- Docs
- SaaS Shield
- What is Deterministic Encryption?
What is Deterministic Encryption?
First and foremost, deterministic encryption is still encryption. Given a block of bytes and a key, a deterministic encryption algorithm produces a new block of bytes that looks random. If you have the key, you can apply it to the encrypted data to recover the original bytes. But without the key, your only option to determine what the original data was is to randomly try each possible key on each possible block of bytes until you find a match to the encrypted data. That’s going to take a long time when the keys are 32 bytes long.
Our normal encryption in SaaS Shield is randomized; that is, when you encrypt a piece of data, some random bytes are added to it before encrypting. This way, if you encrypt the same data twice, even if you use the same key, you will get two different blocks of encrypted data. This makes it a lot harder to try to detect patterns in the encrypted data that might help you guess the original, even if you know some details like the frequency distribution of the original data that was encrypted.

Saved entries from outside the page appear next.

Calculated properties

Compound	Space group	Case	Theory	Calculated direct band gap [eV]
MgZnPbSnS4	P2/m	-1.2% uniaxial strain along [010]	SCAN0	1.635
Simulation summary

Calculations on Ag2K2SeTe in P-6m2 with r2SCAN yield a crystallographic density D_x of 4.687 g/cc, a mean nearest-neighbour (NN) spacing of 2.971 angstrom, an a of 4.681 angstrom, a lattice constant c of 9.346 angstrom and an average of the 12 shortest interatomic distances from the K site of 3.573 angstrom. Calculations on CaPdRuGe2 in I-4m2 with r2SCAN yield a crystallographic density D_x of 7.185 g/cc, a mean nearest-neighbour (NN) spacing of 2.612 angstrom, an a of 4.154 angstrom, a lattice constant c of 10.52 angstrom and an average of the 4 shortest interatomic distances from the Pd site of 2.460 angstrom. With r2SCAN, we obtain for MnNiRhTa in I-4m2 (remark: not the ground state) a crystallographic density D_x of 11.88 g/cc, a mean nearest-neighbour (NN) spacing of 2.672 angstrom, an a of 3.902 angstrom, a lattice constant c of 7.300 angstrom and an average of the 12 shortest interatomic distances from the Mn site of 2.701 angstrom. With HSE06, we obtain for BiCd2SbO6 in R-3 a crystallographic density D_x of 7.915 g/cc, a mean nearest-neighbour (NN) spacing of 2.069 angstrom, an a of 5.750 angstrom, a lattice constant c of 14.32 angstrom and an average of the 6 shortest interatomic distances from the Cd site of 2.408 angstrom. Calculations on AuNb3 in Pm-3n with r2SCAN yield a crystallographic density D_x of 11.14 g/cc, a mean nearest-neighbour (NN) spacing of 2.684 angstrom, an a of 5.214 angstrom and an average of the 12 shortest interatomic distances from the Au site of 2.915 angstrom. In the lab, AuNb3 (Pm-3n) shows a = 5.198 Å (diffraction). Calculations on In2Ca3O6 in I4/mmm with r2SCAN yield a crystallographic density D_x of 4.649 g/cc, a mean nearest-neighbour (NN) spacing of 2.119 angstrom, an a of 4.058 angstrom, a lattice constant c of 19.34 angstrom and an average of the 5 shortest interatomic distances from the In site of 2.067 angstrom. Calculations on K2RbCsO4 in C2 with r2SCAN yield a crystallographic density D_x of 3.464 g/cc, a mean nearest-neighbour (NN) spacing of 2.114 angstrom, an a of 7.061 angstrom, a b lattice parameter of 7.272 angstrom, a lattice constant c of 6.784 angstrom and a ∠(a, c) of the conventional cell of 97.06 °. Calculations on In5AlGa2N8 in Cm with r2SCAN yield a crystallographic density D_x of 6.433 g/cc, a mean nearest-neighbour (NN) spacing of 2.011 angstrom, an a of 22.23 angstrom, a b lattice parameter of 3.375 angstrom, a lattice constant c of 5.890 angstrom and a ∠(a, c) of the conventional cell of 95.20 °.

First-principles data

Within DFT (r2SCAN), cubic Au$_2$AgAl [Fm$\bar{3}$m] is found to have a net magnetization of 0.00 μ_B/atom. Ba2N3 [P-1] was studied in r²SCAN+rVV10 (remark: the magnetic order is undecided), where its site magnetic moment (max.) equals 0.04 μB, its magnetic polarization J equals 0.05 T and its modulus of the electron spin polarization P(E$_F$) equals 8 %. montroydite (HgO) [Pnma] was studied in DFT (r2SCAN), where its minimum vertical gap E$_g$,dir of the model's initial r²SCAN bands equals 1.89 eV. monoclinic TlOH [P2$_1$] was studied in r²SCAN+rVV10, where its ρ equals 7.71 g/cm3, its decomposition energy ΔE$_d$ (compound minus competing phases) equals -4 meV atom⁻¹ and its cohesive energy E$_c$ equals 3.40 eV atom⁻¹. In experiments on TlOH (phase not stated), the density is 7.44 g/cm³ (298 K). Within DFT (r2SCAN), Lu3GaZr2F20 [C2/c] is found to have a static k value of 7.5. hexagonal LiNbB$_4$ [P6/mmm] was studied in DFT (r2SCAN), where its formation energy equals -0.52 eV atom⁻¹. hexagonal LaNiIrH$_2$ [P$\bar{6}$m2] was studied in DFT (r2SCAN), where its formation energy equals -0.41 eV atom⁻¹. hexagonal Zr$_6$FeBi$_2$ [P$\bar{6}$2m] was studied in DFT (r2SCAN), where its formation energy equals -0.34 eV atom⁻¹. Within r²SCAN+rVV10, LiSbP₂Se₆ [P2₁/c, no. 14] is found to have a net magnetization of 0.00 μ_B/atom. TlIn2Br3 [Cmcm] was studied in DFT (r2SCAN), where its ion-clamped dielectric constant (r²SCAN) equals 6.39. orthorhombic Ag$_2$ZnCl$_6$ [C222] was studied in r²SCAN+rVV10, where its computed bandgap equals 0.00 eV. tetragonal Mn$_3$AgAu [I4mm] was studied in DFT (r2SCAN), where its ρ equals 9.74 g/cm3, its decomposition energy ΔE$_d$ (compound minus competing phases) equals 40 meV atom⁻¹, its cohesive energy E$_c$ equals 3.36 eV atom⁻¹ and its Fermi-level density of states equals 0.34 per eV per atom. Within r²SCAN+rVV10, 4H-SnS2 [P63mc] is found to have a net magnetization of 0.00 μ_B/atom. Within DFT (r2SCAN), Hg3Te2S [Imm2] (temperature: 300, doping: 20) is found to have a transport effective mass of electrons for n = 10²⁰ cm⁻³ at room temperature of 0.24 m_0, a complexity factor N$_v$*K* at an electron doping level of 10²⁰ cm⁻³ and T = 300 K of 0.6, a (S²σ)_max for electron doping along the highest-PF axis (CRTA, τ = 10 fs, T = 300 K) of 1.7 μW/(cm K²), a p-type conductivity mass at room temperature and a doping level of 10²⁰ cm⁻³ of 0.51 m_0, a complexity factor N$_v$*K* at a hole doping level of 10²⁰ cm⁻³ and T = 300 K of 1.5 and a maximum p-type power factor along the best axis at room temperature (τ = 10 fs) of 8.2 μW/(cm K²). Mn2Fe2BeB4 [Immm] was studied in DFT (r2SCAN), where its volume per atom equals 8.6 Å³/atom. Zr2CN [P4/mmm] was studied in phonons alone in PBEsol, at 300 K, where its electronic mean free path ℓ at room temperature equals 9.3 nm.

A consequence of this security is that once you encrypt a piece of data, you can’t do a search to see if the encrypted version of that data exists in your data store. This can severely degrade the functionality of apps that need to search for records containing a certain data item, if that item is encrypted. Deterministic Encryption is a solution to that problem. As the name implies, this variation on encryption does not have any randomness - given a key and a piece of data, the encrypted version of the data is always the same. This allows you to encrypt each data item using a key and store the encrypted data. Then when you want to do a search, you encrypt the search data with the same key and look for exact matches to that encrypted data in your data store.
How Does It Work?
SaaS Shield normally uses the AES GCM algorithm to encrypt data, providing a randomly generated initialization vector (IV) with each data item that is encrypted. A simplistic approach to making this algorithm deterministic would be to always use the same IV for every encryption. However, that introduces weaknesses in the encryption that can be exploited, particularly as the amount of data encrypted using the same key increases. An alternative that provides better security is the AES SIV algorithm. This encryption technique was introduced in 2008. It still uses the AES block cipher, but it adds a technique to synthesize an initialization vector from the key. This reduces the ability of an attacker to extract information by analyzing the encrypted data, while maintaining the deterministic nature of the process.